_Problem_. Only these lines of the data below are wanted: the one with "TM (VASP) | 5×5×9 | not given", the one with "Density of states at", and any lines between them, each repeated exactly.

*** Opening Excerpted data ***

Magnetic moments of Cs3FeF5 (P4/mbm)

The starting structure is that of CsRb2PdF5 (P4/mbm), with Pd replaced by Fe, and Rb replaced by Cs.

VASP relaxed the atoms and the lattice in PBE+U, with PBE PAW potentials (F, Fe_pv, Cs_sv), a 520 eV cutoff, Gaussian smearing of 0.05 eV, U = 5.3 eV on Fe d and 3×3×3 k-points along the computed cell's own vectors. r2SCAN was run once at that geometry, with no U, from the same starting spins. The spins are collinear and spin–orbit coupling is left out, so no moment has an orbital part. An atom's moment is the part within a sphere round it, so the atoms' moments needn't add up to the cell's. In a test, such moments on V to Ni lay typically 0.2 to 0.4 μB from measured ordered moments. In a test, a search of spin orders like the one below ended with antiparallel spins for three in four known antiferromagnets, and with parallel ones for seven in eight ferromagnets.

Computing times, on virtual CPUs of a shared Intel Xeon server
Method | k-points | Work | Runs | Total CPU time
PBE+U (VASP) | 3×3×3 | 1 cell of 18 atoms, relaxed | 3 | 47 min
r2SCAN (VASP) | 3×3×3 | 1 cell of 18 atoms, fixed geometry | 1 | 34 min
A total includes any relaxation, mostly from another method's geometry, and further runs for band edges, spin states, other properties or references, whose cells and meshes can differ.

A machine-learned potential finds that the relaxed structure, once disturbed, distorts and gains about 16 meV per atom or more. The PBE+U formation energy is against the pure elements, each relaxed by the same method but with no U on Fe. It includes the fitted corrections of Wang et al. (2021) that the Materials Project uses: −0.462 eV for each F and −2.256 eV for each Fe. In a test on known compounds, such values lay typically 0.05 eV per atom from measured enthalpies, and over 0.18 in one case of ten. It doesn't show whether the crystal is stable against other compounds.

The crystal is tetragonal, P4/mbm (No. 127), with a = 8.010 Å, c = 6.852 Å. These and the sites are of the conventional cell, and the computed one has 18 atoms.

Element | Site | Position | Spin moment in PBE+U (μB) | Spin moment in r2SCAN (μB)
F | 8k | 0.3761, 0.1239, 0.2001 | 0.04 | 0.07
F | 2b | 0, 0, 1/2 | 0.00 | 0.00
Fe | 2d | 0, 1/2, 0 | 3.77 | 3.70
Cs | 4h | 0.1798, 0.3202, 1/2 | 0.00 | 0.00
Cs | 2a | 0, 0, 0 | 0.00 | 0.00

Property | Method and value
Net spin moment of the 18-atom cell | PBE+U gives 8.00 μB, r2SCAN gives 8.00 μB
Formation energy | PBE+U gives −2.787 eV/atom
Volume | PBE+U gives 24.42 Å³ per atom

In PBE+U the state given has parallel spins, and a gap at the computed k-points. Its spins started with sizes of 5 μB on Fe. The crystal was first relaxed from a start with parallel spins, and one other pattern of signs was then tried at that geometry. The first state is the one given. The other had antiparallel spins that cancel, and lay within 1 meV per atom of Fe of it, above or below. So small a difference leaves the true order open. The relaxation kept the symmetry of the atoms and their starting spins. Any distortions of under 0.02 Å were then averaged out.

*** Closing Excerpted data ***
*** Opening Excerpted data ***

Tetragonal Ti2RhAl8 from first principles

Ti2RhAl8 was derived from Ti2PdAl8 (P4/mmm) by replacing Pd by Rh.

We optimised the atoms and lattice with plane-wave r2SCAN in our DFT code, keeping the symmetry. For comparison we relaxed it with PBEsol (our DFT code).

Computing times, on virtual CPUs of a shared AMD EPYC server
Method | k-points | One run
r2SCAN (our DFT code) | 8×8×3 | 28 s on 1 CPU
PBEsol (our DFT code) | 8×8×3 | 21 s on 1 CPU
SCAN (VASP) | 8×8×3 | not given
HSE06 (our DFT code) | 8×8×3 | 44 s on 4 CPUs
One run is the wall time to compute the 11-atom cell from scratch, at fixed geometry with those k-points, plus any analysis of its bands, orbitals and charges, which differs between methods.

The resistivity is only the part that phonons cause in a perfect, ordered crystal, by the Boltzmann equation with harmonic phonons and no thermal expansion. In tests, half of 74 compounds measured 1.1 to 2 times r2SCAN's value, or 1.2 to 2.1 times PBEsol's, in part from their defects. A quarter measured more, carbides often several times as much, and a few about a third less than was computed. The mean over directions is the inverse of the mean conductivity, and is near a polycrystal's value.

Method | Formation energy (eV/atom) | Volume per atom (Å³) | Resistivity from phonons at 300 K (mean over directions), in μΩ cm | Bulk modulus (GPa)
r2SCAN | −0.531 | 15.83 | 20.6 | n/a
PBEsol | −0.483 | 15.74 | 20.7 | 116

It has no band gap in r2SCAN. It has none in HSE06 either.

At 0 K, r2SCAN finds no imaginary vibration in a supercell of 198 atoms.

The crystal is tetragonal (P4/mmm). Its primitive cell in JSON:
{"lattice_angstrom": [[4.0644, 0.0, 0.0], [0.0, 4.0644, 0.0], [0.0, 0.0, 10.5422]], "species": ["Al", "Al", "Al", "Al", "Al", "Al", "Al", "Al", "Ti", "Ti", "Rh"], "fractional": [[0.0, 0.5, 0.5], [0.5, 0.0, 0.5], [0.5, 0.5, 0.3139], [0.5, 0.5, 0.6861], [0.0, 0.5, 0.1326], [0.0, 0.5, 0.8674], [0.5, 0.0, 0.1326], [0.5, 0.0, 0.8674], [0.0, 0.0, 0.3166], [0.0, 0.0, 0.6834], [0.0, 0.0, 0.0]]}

*** Closing Excerpted data ***
*** Opening Excerpted data ***

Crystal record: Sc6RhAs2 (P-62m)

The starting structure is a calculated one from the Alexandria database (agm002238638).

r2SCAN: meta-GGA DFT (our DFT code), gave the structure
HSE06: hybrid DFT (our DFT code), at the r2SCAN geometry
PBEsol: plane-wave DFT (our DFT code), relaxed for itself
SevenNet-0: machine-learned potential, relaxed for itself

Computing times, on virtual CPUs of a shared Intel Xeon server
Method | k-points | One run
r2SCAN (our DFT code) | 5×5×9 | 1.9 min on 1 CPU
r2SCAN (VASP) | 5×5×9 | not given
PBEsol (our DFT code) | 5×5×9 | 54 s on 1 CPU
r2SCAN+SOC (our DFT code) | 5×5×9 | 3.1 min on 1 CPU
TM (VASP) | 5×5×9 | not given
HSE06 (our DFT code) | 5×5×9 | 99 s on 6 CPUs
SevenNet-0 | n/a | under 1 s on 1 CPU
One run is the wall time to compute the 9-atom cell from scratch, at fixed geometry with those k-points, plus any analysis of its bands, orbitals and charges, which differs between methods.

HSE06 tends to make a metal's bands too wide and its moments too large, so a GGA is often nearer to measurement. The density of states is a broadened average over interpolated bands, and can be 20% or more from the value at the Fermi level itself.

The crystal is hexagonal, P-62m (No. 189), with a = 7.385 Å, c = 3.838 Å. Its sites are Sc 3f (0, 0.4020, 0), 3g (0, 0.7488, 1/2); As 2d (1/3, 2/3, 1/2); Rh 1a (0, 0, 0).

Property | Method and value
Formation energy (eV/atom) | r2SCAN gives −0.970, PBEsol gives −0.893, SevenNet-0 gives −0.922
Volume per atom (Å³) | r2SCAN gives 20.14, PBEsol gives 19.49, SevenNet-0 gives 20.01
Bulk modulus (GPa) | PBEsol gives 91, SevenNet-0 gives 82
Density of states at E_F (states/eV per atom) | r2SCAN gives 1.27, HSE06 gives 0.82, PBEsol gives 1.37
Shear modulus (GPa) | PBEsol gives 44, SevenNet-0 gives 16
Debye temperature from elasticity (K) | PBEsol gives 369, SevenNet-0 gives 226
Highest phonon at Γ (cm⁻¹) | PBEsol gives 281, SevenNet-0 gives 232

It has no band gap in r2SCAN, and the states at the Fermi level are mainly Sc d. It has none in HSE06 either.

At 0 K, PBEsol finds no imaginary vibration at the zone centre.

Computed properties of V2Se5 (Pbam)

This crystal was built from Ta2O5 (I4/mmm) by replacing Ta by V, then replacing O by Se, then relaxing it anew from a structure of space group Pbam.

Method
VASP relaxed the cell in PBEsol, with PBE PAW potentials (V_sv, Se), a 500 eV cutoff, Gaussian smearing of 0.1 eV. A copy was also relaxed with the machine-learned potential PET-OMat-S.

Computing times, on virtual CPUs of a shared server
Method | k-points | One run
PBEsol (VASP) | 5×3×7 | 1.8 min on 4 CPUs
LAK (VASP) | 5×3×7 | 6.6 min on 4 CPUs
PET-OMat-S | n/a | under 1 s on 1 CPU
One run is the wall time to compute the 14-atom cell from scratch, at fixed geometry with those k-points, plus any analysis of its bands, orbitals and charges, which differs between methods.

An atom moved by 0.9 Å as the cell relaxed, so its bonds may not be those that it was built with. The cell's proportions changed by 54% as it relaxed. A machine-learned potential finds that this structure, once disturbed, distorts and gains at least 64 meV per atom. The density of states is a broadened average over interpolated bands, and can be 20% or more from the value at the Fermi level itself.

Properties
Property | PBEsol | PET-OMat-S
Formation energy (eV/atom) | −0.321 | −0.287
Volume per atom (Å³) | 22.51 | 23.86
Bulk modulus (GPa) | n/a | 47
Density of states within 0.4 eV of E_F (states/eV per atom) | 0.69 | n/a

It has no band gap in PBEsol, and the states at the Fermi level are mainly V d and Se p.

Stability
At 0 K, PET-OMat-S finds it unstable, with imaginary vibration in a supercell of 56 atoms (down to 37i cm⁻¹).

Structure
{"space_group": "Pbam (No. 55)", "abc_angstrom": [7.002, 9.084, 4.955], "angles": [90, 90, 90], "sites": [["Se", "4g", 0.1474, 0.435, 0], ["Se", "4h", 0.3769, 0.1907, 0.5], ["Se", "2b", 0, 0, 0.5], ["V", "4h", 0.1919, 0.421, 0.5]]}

*** Closing Excerpted data ***

_Completed task_.
TM (VASP) | 5×5×9 | not given
HSE06 (our DFT code) | 5×5×9 | 99 s on 6 CPUs
SevenNet-0 | n/a | under 1 s on 1 CPU
One run is the wall time to compute the 9-atom cell from scratch, at fixed geometry with those k-points, plus any analysis of its bands, orbitals and charges, which differs between methods.

HSE06 tends to make a metal's bands too wide and its moments too large, so a GGA is often nearer to measurement. The density of states is a broadened average over interpolated bands, and can be 20% or more from the value at the Fermi level itself.

The crystal is hexagonal, P-62m (No. 189), with a = 7.385 Å, c = 3.838 Å. Its sites are Sc 3f (0, 0.4020, 0), 3g (0, 0.7488, 1/2); As 2d (1/3, 2/3, 1/2); Rh 1a (0, 0, 0).

Property | Method and value
Formation energy (eV/atom) | r2SCAN gives −0.970, PBEsol gives −0.893, SevenNet-0 gives −0.922
Volume per atom (Å³) | r2SCAN gives 20.14, PBEsol gives 19.49, SevenNet-0 gives 20.01
Bulk modulus (GPa) | PBEsol gives 91, SevenNet-0 gives 82
Density of states at E_F (states/eV per atom) | r2SCAN gives 1.27, HSE06 gives 0.82, PBEsol gives 1.37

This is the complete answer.